Should This Court Abstain Pursuant to 11 U.S.C. § 305?
As an alternative to dismissal, the Movants ask this Court to abstain from exercising its jurisdiction over these bankruptcy cases pursuant to § 305(a) of the Bankruptcy Code. Section 305(a) provides, in pertinent part,
(a) The court, after notice and a hearing, may dismiss a case under this title, or may suspend all proceedings in a case under this title, at any time if —
(1) the interests of creditors and the debtor would be better served by such dismissal or suspension.

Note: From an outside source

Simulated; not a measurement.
{"material": "amorphous SiO₂/largely crystalline HfO₂ with an oxide layer of 50% Ce and 50% Ge", "family": "dipole layers between amorphous silica and largely crystalline hafnia", "design": {"dopant": "Ge", "codopant": "Ce", "share": 50}, "added_cations_1e14_per_cm2": {"Ce": 3.63, "Ge": 3.63}, "method": "Learned potentials made this structure. NEP89 quenched the two films, and PET-MAD relaxed them, and then, with every mass set to 25 u, melted the middle of the stack at 5000 K, held it at 3200 K for 4.5 ps, cooled it to 1400 K in 9 ps and then to 100 K, and relaxed it. r²SCAN at 500 eV (PAW, Γ point, dipole correction) then relaxed it for up to 12 steps, towards 0.12 eV/Å. Atoms tagged 0 stayed where the potentials put them, and those tagged 2 moved as one body. The undoped stacks' and crystalline oxides' values were calculated beforehand in the DFT code, with the same PAW files. A threshold shift is the vacuum step of a blank, which is the same stack with a layer of HfO₂, less this stack's.", "check_against_measurements": "This method missed its check: for six elements, differences between mean shifts were 0.32 V off, where 0.25 was allowed and predicting no change gives 0.44. That supports a large change's direction, and not its size. The other quantities are unchecked. No measured shift was compared for Ce. No measured shift was compared for Ge.", "limits": "There is no silicon channel, gate metal or fixed charge, and the layer was put at the interface by hand. The potentials have no explicit long-range electrostatics. PET-MAD's energies favour large dipoles more than r²SCAN's do, so it probably exaggerates differences between layers. The slab's free faces can set its gap. The melt's height is fixed by an assumed volume for each oxide, which the added thickness mostly repeats.", "note": "This is one small glass. Its step scatters from glass to glass by 0.6 to 1.2 V, depending on the layer, so only the mean of many is a prediction. A state's shares are as the DFT code divides it among the atoms, and another division would give other shares.", "zero_of_the_shifts": "The blank only adds HfO₂ to HfO₂, which should shift nothing, yet its vacuum step lies 0.26 ± 0.05 V from that of the stack with no layer, for an unknown cause. So the zero of these shifts is unsure by about that much, and those from the blank were mostly more negative than the measured ones.", "threshold_shift_of_all_cells_V": {"mean": -0.392, "standard_error": 0.061, "cells": 122, "mean_from_the_stack_with_no_layer": -0.126}, "r2SCAN": {"vacuum_step_hafnia_less_silica_eV": -1.718, "slab_gap_eV": 1.401, "highest_filled_state_shares": {"Si": 0.0, "O": 0.94, "Hf": 0.04, "Ge": 0.0, "Ce": 0.02}, "lowest_empty_state_shares": {"Si": 0.0, "O": 0.03, "Hf": 0.0, "Ge": 0.0, "Ce": 0.97}, "threshold_shift_V": -0.123, "largest_force_left_eV_per_angstrom": 0.102, "dopants": {"Ce": {"effective_coordination_number": 4.45, "oxygen_bond_angstrom": 2.211, "share_of_its_oxygens_on_Si": 0.37, "share_of_its_oxygens_on_Hf": 0.42}, "Ge": {"effective_coordination_number": 3.94, "oxygen_bond_angstrom": 1.75, "share_of_its_oxygens_on_Si": 0.46, "share_of_its_oxygens_on_Hf": 0.15}}, "Si_O_Si_bridges": 39, "oxygens_on_one_Si": 18, "O_O_bonds": 0}, "structure_from_the_learned_potentials": {"cell_angstrom": [10.5, 10.5, 30.0], "elements": "Si O O O O Si Si O O O Si O Si O O Si Si O Si Si O O O O O O O Si O O Si O O O O O O O Si O Si Si O O Si O Si O O O O Si O O O O Si O O O Si O O Si O O Si O O Si Si Si O O O O Hf O O Hf Hf O O O O O Hf O O O O O Hf O O O Hf O O O O O O Hf O O Hf Hf Hf O O O O O Hf O O Hf Hf Hf O O Hf O O Hf O O O O Hf Hf O O Hf O Hf O Hf Hf O Hf Hf O O O O O O Ge Ge O Ce Ce O Ge O O O Ge O O O Ce O O O Ce", "tags": "111110100100100011010101010011010011110010011010100100100001111001011011112111211211121112121122212211112122121221111112222221212122112222122222111111111111111111111111", "positions_angstrom": [[3.328, 3.35, 13.748], [0.782, 7.254, 14.5], [2.818, 4.843, 13.532], [7.648, 6.874, 13.469], [0.403, 5.782, 16.962], [1.683, 9.349, 6.218], [9.254, 6.651, 9.964], [3.358, 4.165, 8.814], [4.925, 0.256, 5.976], [8.566, 7.684, 11.008], [9.61, 0.079, 6.403], [5.833, 0.377, 8.443], [4.041, 1.377, 11.513], [0.012, 7.313, 9.095], [5.95, 8.423, 5.647], [5.747, 9.278, 8.713], [8.509, 2.007, 10.295], [2.656, 1.291, 16.606], [7.364, 8.308, 6.491], [8.135, 8.078, 12.548], [2.105, 6.207, 8.062], [1.07, 8.358, 16.866], [8.967, 1.576, 6.225], [7.982, 0.476, 10.631], [4.511, 8.769, 7.767], [5.828, 9.154, 10.298], [7.072, 8.589, 8.074], [4.584, 9.181, 6.173], [10.006, 2.681, 10.339], [0.461, 0.896, 12.211], [1.116, 0.447, 8.523], [3.906, 2.716, 12.377], [8.209, 4.13, 6.915], [3.106, 8.949, 5.495], [5.088, 0.602, 15.39], [3.293, 3.922, 17.089], [4.533, 3.233, 14.823], [2.997, 0.221, 12.016], [8.014, 2.541, 7.147], [8.266, 6.064, 8.815], [1.228, 6.894, 16.123], [0.682, 6.831, 7.69], [0.907, 7.991, 6.612], [1.222, 8.763, 12.209], [6.643, 10.23, 11.246], [1.533, 2.036, 8.508], [0.419, 8.628, 13.687], [8.243, 2.182, 8.719], [9.579, 5.35, 10.885], [2.145, 10.183, 7.53], [6.48, 2.259, 6.739], [1.481, 10.279, 11.593], [10.131, 0.107, 7.96], [10.202, 5.732, 7.034], [7.029, 1.717, 14.167], [7.892, 6.78, 6.322], [8.597, 5.654, 7.265], [3.987, 2.076, 7.548], [8.492, 9.428, 6.083], [0.555, 3.806, 12.379], [2.3, 2.652, 17.348], [3.298, 6.383, 10.561], [7.802, 2.837, 11.536], [5.31, 1.259, 7.18], [0.48, 10.253, 5.524], [3.623, 1.772, 10.028], [3.064, 2.584, 8.747], [1.26, 10.298, 10.003], [7.066, 9.295, 12.479], [2.675, 5.5, 9.382], [0.128, 4.116, 10.849], [6.538, 5.805, 13.971], [5.318, 3.043, 19.369], [2.814, 6.592, 15.873], [2.016, 9.342, 22.691], [7.301, 0.159, 20.84], [7.325, 9.43, 19.137], [5.24, 6.118, 13.043], [9.014, 9.342, 22.689], [3.852, 9.281, 19.133], [2.111, 6.732, 20.316], [3.766, 9.016, 24.504], [3.407, 8.603, 14.018], [5.723, 8.105, 18.704], [0.167, 0.219, 20.886], [2.011, 1.369, 22.489], [0.074, 4.48, 18.572], [0.168, 5.565, 20.817], [5.504, 0.082, 18.993], [5.515, 4.09, 22.69], [6.797, 2.677, 16.748], [9.016, 4.094, 22.693], [5.564, 6.848, 20.37], [8.846, 3.032, 18.537], [3.765, 1.323, 24.444], [0.264, 6.575, 24.454], [3.767, 10.455, 22.973], [8.799, 5.512, 18.892], [7.265, 6.574, 24.449], [2.016, 4.094, 22.688], [8.936, 8.273, 18.63], [0.517, 7.946, 19.947], [3.763, 0.455, 20.822], [5.664, 1.412, 20.442], [0.268, 3.764, 24.503], [7.341, 7.939, 20.619], [5.515, 7.87, 24.08], [0.264, 10.457, 22.974], [7.177, 4.147, 19.198], [7.264, 3.764, 24.505], [0.363, 2.716, 20.143], [0.264, 9.018, 24.503], [9.013, 1.37, 22.493], [8.991, 0.352, 18.874], [3.815, 4.313, 18.987], [3.884, 5.421, 20.806], [7.393, 2.69, 20.603], [9.154, 1.677, 20.373], [9.162, 6.936, 20.29], [9.014, 7.87, 24.08], [9.016, 6.621, 22.495], [3.766, 6.574, 24.452], [5.514, 2.618, 24.079], [5.513, 1.369, 22.493], [0.265, 1.324, 24.446], [1.835, 1.245, 20.374], [7.263, 9.015, 24.504], [9.51, 2.428, 14.102], [5.513, 6.617, 22.496], [3.15, 7.334, 18.609], [9.015, 2.619, 24.079], [2.014, 7.871, 24.083], [2.739, 2.436, 18.971], [7.086, 5.364, 20.817], [0.265, 5.209, 22.98], [5.516, 9.34, 22.687], [3.766, 5.208, 22.978], [7.266, 1.323, 24.45], [0.153, 9.348, 18.338], [7.266, 5.206, 22.978], [2.014, 6.621, 22.499], [2.015, 2.619, 24.075], [7.266, 10.457, 22.976], [3.765, 3.765, 24.503], [7.275, 10.221, 17.072], [5.534, 5.473, 18.642], [9.38, 8.718, 13.322], [0.71, 2.996, 17.281], [1.923, 5.048, 19.17], [7.952, 2.886, 13.27], [0.552, 2.303, 13.237], [3.891, 8.102, 20.797], [8.906, 1.532, 16.784], [4.743, 6.854, 16.736], [7.313, 4.39, 13.738], [5.801, 9.752, 16.289], [0.838, 9.967, 14.46], [2.045, 2.336, 14.163], [6.012, 8.222, 15.572], [5.829, 2.232, 15.379], [5.551, 0.843, 11.658], [1.354, 4.681, 10.023], [1.968, 10.178, 19.012], [3.285, 6.794, 12.821], [4.161, 9.301, 17.019], [10.353, 0.227, 16.789], [6.075, 5.713, 15.517], [2.749, 10.134, 15.326]]}, "structure_after_r2SCAN": {"cell_angstrom": [10.5, 10.5, 30.0], "elements": "Si O O O O Si Si O O O Si O Si O O Si Si O Si Si O O O O O O O Si O O Si O O O O O O O Si O Si Si O O Si O Si O O O O Si O O O O Si O O O Si O O Si O O Si O O Si Si Si O O O O Hf O O Hf Hf O O O O O Hf O O O O O Hf O O O Hf O O O O O O Hf O O Hf Hf Hf O O O O O Hf O O Hf Hf Hf O O Hf O O Hf O O O O Hf Hf O O Hf O Hf O Hf Hf O Hf Hf O O O O O O Ge Ge O Ce Ce O Ge O O O Ge O O O Ce O O O Ce", "tags": "111110100100100011010101010011010011110010011010100100100001111001011011112111211211121112121122212211112122121221111112222221212122112222122222111111111111111111111111", "positions_angstrom": [[3.395, 3.373, 13.721], [0.87, 7.357, 14.522], [2.902, 4.876, 13.54], [7.769, 6.886, 13.456], [0.615, 5.943, 16.975], [1.683, 9.349, 6.218], [9.26, 6.65, 9.959], [3.358, 4.165, 8.814], [4.925, 0.256, 5.976], [8.617, 7.713, 11.001], [9.61, 0.079, 6.403], [5.833, 0.377, 8.443], [4.079, 1.391, 11.487], [0.012, 7.313, 9.095], [5.95, 8.423, 5.647], [5.747, 9.278, 8.713], [8.548, 2.019, 10.276], [3.023, 1.492, 16.542], [7.364, 8.308, 6.491], [8.208, 8.114, 12.541], [2.105, 6.207, 8.062], [1.309, 8.512, 16.852], [8.967, 1.576, 6.225], [8.029, 0.498, 10.659], [4.511, 8.769, 7.767], [5.862, 9.156, 10.299], [7.072, 8.589, 8.074], [4.584, 9.181, 6.173], [10.055, 2.67, 10.321], [0.514, 0.926, 12.19], [1.116, 0.447, 8.523], [3.936, 2.737, 12.34], [8.209, 4.13, 6.915], [3.106, 8.949, 5.495], [5.239, 0.558, 15.244], [3.621, 4.129, 17.09], [4.628, 3.225, 14.768], [3.048, 0.23, 11.99], [8.014, 2.541, 7.147], [8.266, 6.064, 8.815], [1.413, 7.036, 16.104], [0.682, 6.831, 7.69], [0.907, 7.991, 6.612], [1.285, 8.796, 12.21], [6.681, 10.24, 11.243], [1.533, 2.036, 8.508], [0.488, 8.712, 13.683], [8.243, 2.182, 8.719], [9.591, 5.353, 10.882], [2.145, 10.183, 7.53], [6.48, 2.259, 6.739], [1.53, 10.307, 11.579], [10.131, 0.107, 7.96], [10.202, 5.732, 7.034], [7.024, 1.696, 13.85], [7.892, 6.78, 6.322], [8.597, 5.654, 7.265], [3.987, 2.076, 7.548], [8.492, 9.428, 6.083], [0.568, 3.821, 12.372], [2.631, 2.832, 17.294], [3.306, 6.368, 10.576], [7.847, 2.935, 11.445], [5.31, 1.259, 7.18], [0.48, 10.253, 5.524], [3.628, 1.776, 10.016], [3.064, 2.584, 8.747], [1.276, 10.292, 9.996], [7.107, 9.3, 12.476], [2.675, 5.5, 9.382], [0.138, 4.118, 10.838], [6.668, 5.824, 13.98], [5.624, 3.187, 19.336], [2.977, 6.709, 15.8], [2.301, 9.538, 22.656], [7.591, 0.332, 20.791], [7.575, 9.554, 19.089], [5.329, 6.156, 13.121], [9.299, 9.538, 22.655], [4.132, 9.434, 19.089], [2.367, 6.874, 20.285], [4.051, 9.212, 24.469], [3.492, 8.711, 14.019], [5.976, 8.252, 18.671], [0.435, 0.382, 20.822], [2.296, 1.565, 22.455], [0.358, 4.593, 18.531], [0.462, 5.75, 20.808], [5.78, 0.237, 18.956], [5.8, 4.286, 22.655], [7.028, 2.592, 16.475], [9.301, 4.29, 22.658], [5.828, 7.02, 20.339], [9.055, 3.152, 18.438], [4.05, 1.519, 24.409], [0.549, 6.771, 24.419], [4.052, 10.651, 22.938], [9.091, 5.637, 18.907], [7.55, 6.77, 24.414], [2.301, 4.29, 22.653], [9.211, 8.415, 18.607], [0.792, 8.112, 19.923], [4.044, 0.637, 20.784], [5.948, 1.562, 20.409], [0.553, 3.96, 24.468], [7.611, 8.112, 20.585], [5.8, 8.065, 24.045], [0.549, 10.653, 22.939], [7.462, 4.326, 19.224], [7.549, 3.96, 24.47], [0.614, 2.857, 20.057], [0.549, 9.213, 24.468], [9.298, 1.566, 22.458], [9.205, 0.483, 18.803], [4.1, 4.455, 18.999], [4.159, 5.588, 20.787], [7.687, 2.87, 20.607], [9.408, 1.815, 20.318], [9.44, 7.092, 20.267], [9.299, 8.066, 24.045], [9.301, 6.817, 22.461], [4.051, 6.77, 24.417], [5.799, 2.814, 24.044], [5.798, 1.565, 22.458], [0.55, 1.52, 24.411], [2.116, 1.401, 20.323], [7.548, 9.211, 24.469], [9.551, 2.424, 14.076], [5.798, 6.813, 22.461], [3.412, 7.452, 18.58], [9.3, 2.814, 24.044], [2.299, 8.067, 24.048], [3.034, 2.59, 18.933], [7.384, 5.56, 20.808], [0.55, 5.405, 22.946], [5.801, 9.536, 22.652], [4.051, 5.403, 22.943], [7.551, 1.519, 24.415], [0.401, 9.525, 18.343], [7.55, 5.402, 22.943], [2.299, 6.817, 22.464], [2.3, 2.815, 24.04], [7.551, 10.653, 22.941], [4.05, 3.961, 24.468], [7.486, 10.256, 16.976], [5.815, 5.62, 18.644], [9.446, 8.779, 13.317], [1.047, 3.185, 17.23], [2.19, 5.169, 19.164], [8.036, 2.923, 13.172], [0.615, 2.319, 13.231], [4.168, 8.274, 20.754], [9.074, 1.609, 16.725], [4.925, 6.899, 16.698], [7.427, 4.408, 13.727], [5.997, 9.782, 16.199], [0.924, 10.052, 14.446], [2.106, 2.372, 14.156], [6.196, 8.239, 15.51], [5.956, 2.183, 15.169], [5.585, 0.859, 11.612], [1.358, 4.691, 10.018], [2.25, 10.334, 18.966], [3.374, 6.854, 12.849], [4.381, 9.391, 16.989], [10.683, 0.43, 16.81], [6.264, 5.712, 15.546], [2.822, 10.199, 15.387]]}, "run_times": ["melt and quench of 2 cells with the learned potential PET-MAD, 64 runs (168 atoms): 2,917 to 5,629 s each on 4 vCPUs (AMD EPYC, Intel Xeon).", "r²SCAN relaxation, 128 runs (168 atoms): 474 to 12,619 s each on 16 vCPUs (AMD EPYC, Intel Xeon).", "HSE06 single point, 4 runs (168 atoms): 518 to 1,249 s each on 16 vCPUs (AMD EPYC, Intel Xeon)."]}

11 U.S.C. § 305(a)(1). Abstention or dismissal under § 305 is an extraordinary remedy and should only be exercised when the court finds that the interests of both the debtors and the creditors would be better served by abstention. See In re Xacur, 216 B.R. 187, 195 (Bankr. S.D. Tex. 1997) (citing In re Eastman, 188 B.R. 621, 624 (9th Cir. BAP 1995)). Here, the uncontroverted testimony of the Receiver is that he was having extreme difficulty in liquidating the assets in the state court receivership actions even though he had contracts for the sale of the assets at above market prices. The Movants, who have the burden of establishing the appropriateness of this Court exercising the extraordinary remedy of abstention, see In re Sherwood Enters., Inc., 112 B.R. 165, 167 (Bankr. S.D. Tex. 1989), offered little or no evidence in support of abstention. The Movants raise the Receiver's lack of authority to file the petitions and the predominance of state law issues as grounds for abstention. Because the Court has already ruled that the Receiver had authority to file the bankruptcy petitions on behalf of the Debtors, see, supra, this issue does not support abstention. Neither would the fact that state law issues would arise in the context of the bankruptcy cases be sufficient grounds for this Court to decline to exercise its jurisdiction. The only test in deciding whether abstention is proper is whether the abstention is in the best interests of both the debtors and creditors. As noted above, the evidence presented at the hearing indicated that, because he could not sell assets free and clear in the state court, the Receiver was having great difficulty in liquidating the assets of the Debtors. The litigation in state court was contentious and had taken quite a bit of the parties' time and energy, without much progress. The Receiver's attempts to consummate contracts were thwarted. The passage of time hurts the Debtors and the creditors. Sending the Debtors back to state court would only be sending them and their creditors back to the quagmire from which they came.
This Court has the power under the Bankruptcy Code to approve the sale of assets free and clear of interests. See 11 U.S.C. § 363(f). The process is rather expeditious and may be accomplished in as little as 20 days, even if an objection is filed. See Fed.R.Bankr.P. 2002(a). Therefore, considerations of efficiency and economy weigh in favor of this Court maintaining jurisdiction. See Central Mortgage Trust, Inc. v. State of Texas (In re Central Mortgage Trust, Inc.), 50 B.R. 1010, 1021 (S.D. Tex. 2001) ("In evaluating the best interests of the creditors and the debtor, efficiency and economy of administration are primary considerations.").
The Movants simply have not met their burden of proving that the Debtors and their creditors would be better served by abstention or dismissal. The Court will deny the Movants' motions to abstain pursuant to § 305(a)(1).